What is expected:
Of all the entries below, retype only the lines from the one with "DFT-PBEsol run on" through the one with "Ir2AgZn3 (Cmmm) was", exactly as they appear.

[Source data]

◇ ◇ ◇ ◇

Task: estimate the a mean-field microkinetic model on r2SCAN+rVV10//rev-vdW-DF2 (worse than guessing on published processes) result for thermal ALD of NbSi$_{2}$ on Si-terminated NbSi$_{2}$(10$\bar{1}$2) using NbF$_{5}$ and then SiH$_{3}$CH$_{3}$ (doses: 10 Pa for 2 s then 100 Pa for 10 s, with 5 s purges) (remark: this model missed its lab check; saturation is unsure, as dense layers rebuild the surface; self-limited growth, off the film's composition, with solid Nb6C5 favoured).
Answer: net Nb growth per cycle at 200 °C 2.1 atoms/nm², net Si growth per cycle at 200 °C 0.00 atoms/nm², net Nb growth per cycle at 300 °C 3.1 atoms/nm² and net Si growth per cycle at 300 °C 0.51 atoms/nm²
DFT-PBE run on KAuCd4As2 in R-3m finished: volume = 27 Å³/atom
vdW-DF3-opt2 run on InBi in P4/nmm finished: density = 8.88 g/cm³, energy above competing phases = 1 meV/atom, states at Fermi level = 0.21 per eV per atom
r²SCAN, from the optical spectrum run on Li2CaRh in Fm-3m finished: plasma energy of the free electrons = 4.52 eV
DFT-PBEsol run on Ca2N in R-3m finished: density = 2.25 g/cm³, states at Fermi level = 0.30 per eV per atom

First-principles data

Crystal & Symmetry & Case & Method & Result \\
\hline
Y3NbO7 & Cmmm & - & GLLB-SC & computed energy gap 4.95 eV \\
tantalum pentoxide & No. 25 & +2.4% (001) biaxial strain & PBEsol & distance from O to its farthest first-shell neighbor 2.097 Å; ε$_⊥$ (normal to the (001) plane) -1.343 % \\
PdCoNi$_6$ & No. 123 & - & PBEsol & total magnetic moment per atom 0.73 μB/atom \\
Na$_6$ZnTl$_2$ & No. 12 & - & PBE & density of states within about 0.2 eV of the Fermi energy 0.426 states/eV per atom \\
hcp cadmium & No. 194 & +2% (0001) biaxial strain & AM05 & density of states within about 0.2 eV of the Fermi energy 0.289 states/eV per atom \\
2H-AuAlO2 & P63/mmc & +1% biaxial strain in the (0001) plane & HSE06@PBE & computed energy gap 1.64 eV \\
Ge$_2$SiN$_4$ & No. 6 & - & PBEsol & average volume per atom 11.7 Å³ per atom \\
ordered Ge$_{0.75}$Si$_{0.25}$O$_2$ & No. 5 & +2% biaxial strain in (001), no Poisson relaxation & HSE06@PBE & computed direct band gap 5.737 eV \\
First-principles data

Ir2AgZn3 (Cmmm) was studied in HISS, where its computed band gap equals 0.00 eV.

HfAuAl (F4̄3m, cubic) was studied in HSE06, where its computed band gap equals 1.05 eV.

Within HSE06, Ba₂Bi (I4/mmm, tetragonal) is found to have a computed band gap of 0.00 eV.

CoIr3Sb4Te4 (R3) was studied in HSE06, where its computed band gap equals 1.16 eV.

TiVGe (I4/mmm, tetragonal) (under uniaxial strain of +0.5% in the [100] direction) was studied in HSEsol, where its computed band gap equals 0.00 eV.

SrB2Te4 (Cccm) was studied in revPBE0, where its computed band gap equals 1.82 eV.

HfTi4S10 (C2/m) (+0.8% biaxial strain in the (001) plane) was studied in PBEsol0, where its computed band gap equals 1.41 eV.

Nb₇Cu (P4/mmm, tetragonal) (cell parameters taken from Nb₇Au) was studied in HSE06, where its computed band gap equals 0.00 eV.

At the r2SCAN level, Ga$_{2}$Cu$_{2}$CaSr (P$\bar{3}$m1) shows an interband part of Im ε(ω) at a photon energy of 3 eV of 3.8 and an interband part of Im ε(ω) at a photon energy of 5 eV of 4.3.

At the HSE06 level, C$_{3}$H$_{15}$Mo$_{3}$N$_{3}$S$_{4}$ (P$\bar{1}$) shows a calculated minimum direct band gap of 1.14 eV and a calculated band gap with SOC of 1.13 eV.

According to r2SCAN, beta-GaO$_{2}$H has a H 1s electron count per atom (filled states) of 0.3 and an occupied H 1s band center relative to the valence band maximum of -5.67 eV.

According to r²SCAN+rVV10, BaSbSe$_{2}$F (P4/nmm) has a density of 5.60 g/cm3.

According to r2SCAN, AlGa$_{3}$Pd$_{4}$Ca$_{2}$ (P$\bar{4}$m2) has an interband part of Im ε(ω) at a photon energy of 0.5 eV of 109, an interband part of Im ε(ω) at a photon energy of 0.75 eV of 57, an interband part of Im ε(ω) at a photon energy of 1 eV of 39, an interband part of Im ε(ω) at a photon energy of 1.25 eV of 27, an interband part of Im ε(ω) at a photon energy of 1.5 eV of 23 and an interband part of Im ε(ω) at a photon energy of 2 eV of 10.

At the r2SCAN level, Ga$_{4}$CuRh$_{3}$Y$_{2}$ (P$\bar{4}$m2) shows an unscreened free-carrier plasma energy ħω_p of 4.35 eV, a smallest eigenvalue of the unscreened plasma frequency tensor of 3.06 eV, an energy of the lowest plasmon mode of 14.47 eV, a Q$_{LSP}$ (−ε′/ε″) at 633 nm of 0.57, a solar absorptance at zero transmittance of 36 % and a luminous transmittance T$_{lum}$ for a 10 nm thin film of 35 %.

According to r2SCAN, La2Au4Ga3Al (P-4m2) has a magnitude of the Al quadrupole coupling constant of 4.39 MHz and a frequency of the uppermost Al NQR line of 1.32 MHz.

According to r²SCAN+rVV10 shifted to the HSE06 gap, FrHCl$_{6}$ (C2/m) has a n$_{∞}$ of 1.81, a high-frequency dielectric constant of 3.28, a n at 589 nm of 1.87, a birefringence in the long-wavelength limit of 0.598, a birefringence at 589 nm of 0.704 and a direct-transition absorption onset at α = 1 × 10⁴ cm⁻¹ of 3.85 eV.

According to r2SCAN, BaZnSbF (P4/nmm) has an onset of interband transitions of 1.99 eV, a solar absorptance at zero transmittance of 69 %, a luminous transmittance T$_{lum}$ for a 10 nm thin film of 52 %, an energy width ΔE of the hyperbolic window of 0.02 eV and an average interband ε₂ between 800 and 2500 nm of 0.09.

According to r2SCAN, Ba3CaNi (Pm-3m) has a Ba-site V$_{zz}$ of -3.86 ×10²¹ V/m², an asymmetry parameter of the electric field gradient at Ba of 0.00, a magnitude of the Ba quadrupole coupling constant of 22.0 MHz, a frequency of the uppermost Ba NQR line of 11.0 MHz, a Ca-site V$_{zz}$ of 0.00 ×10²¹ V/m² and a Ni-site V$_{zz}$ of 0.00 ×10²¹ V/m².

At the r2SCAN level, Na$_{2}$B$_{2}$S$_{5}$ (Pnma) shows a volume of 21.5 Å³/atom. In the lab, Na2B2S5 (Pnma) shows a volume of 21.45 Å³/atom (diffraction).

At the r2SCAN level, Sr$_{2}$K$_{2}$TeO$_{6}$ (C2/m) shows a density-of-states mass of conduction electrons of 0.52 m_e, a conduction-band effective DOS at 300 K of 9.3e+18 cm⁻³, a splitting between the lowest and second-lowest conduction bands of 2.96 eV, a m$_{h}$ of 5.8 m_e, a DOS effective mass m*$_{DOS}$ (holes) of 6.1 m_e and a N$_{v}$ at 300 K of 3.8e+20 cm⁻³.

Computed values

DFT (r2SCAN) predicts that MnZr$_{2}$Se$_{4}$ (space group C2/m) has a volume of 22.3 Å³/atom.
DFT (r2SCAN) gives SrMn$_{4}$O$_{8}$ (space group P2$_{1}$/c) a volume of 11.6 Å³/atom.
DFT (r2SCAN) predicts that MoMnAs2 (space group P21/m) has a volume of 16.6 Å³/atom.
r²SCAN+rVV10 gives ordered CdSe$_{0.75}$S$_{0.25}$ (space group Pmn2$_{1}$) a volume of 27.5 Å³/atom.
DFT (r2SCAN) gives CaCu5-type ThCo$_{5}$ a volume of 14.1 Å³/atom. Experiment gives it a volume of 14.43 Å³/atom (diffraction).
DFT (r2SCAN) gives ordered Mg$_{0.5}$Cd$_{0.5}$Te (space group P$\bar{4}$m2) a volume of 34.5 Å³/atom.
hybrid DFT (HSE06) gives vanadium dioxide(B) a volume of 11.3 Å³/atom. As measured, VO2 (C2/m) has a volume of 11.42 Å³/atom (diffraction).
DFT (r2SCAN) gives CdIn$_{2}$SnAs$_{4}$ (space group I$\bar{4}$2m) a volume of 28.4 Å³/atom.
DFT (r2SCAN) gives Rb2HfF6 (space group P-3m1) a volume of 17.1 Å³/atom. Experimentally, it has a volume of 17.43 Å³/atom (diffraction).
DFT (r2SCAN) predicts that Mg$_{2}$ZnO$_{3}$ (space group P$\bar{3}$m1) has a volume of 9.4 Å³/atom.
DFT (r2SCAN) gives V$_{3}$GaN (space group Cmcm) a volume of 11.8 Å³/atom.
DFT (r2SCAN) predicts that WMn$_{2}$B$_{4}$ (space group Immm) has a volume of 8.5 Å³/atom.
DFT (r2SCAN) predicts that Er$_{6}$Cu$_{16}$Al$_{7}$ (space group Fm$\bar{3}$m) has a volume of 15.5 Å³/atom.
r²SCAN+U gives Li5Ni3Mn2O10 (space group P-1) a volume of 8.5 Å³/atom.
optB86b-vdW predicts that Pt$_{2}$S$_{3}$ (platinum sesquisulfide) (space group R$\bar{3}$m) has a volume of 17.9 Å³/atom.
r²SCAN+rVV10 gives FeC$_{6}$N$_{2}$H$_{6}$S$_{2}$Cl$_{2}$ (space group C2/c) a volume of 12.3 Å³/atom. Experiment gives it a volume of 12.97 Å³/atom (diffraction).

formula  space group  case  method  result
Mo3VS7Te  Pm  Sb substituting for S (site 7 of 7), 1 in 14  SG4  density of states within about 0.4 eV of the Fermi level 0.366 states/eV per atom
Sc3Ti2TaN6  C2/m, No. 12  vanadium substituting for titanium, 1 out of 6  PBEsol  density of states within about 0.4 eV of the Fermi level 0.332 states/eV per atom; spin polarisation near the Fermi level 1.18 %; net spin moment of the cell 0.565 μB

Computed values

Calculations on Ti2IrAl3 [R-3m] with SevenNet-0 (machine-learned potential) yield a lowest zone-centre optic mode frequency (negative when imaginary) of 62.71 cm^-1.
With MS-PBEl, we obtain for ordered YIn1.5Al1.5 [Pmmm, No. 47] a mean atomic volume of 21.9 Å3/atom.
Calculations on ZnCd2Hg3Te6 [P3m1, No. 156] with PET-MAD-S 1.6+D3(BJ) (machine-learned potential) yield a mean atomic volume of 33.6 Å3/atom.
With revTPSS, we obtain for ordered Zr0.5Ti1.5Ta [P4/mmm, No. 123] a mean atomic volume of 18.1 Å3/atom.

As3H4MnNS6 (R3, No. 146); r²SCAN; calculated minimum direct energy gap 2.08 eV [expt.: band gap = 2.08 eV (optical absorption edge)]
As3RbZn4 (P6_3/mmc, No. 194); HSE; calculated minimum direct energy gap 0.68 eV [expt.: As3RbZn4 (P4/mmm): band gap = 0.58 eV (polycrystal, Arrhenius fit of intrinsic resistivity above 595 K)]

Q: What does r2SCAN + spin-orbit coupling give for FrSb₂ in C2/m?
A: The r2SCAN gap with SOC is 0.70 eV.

◇ ◇ ◇ ◇

Exercise output:
DFT-PBEsol run on Ca2N in R-3m finished: density = 2.25 g/cm³, states at Fermi level = 0.30 per eV per atom

First-principles data

Crystal & Symmetry & Case & Method & Result \\
\hline
Y3NbO7 & Cmmm & - & GLLB-SC & computed energy gap 4.95 eV \\
tantalum pentoxide & No. 25 & +2.4% (001) biaxial strain & PBEsol & distance from O to its farthest first-shell neighbor 2.097 Å; ε$_⊥$ (normal to the (001) plane) -1.343 % \\
PdCoNi$_6$ & No. 123 & - & PBEsol & total magnetic moment per atom 0.73 μB/atom \\
Na$_6$ZnTl$_2$ & No. 12 & - & PBE & density of states within about 0.2 eV of the Fermi energy 0.426 states/eV per atom \\
hcp cadmium & No. 194 & +2% (0001) biaxial strain & AM05 & density of states within about 0.2 eV of the Fermi energy 0.289 states/eV per atom \\
2H-AuAlO2 & P63/mmc & +1% biaxial strain in the (0001) plane & HSE06@PBE & computed energy gap 1.64 eV \\
Ge$_2$SiN$_4$ & No. 6 & - & PBEsol & average volume per atom 11.7 Å³ per atom \\
ordered Ge$_{0.75}$Si$_{0.25}$O$_2$ & No. 5 & +2% biaxial strain in (001), no Poisson relaxation & HSE06@PBE & computed direct band gap 5.737 eV \\
First-principles data

Ir2AgZn3 (Cmmm) was studied in HISS, where its computed band gap equals 0.00 eV.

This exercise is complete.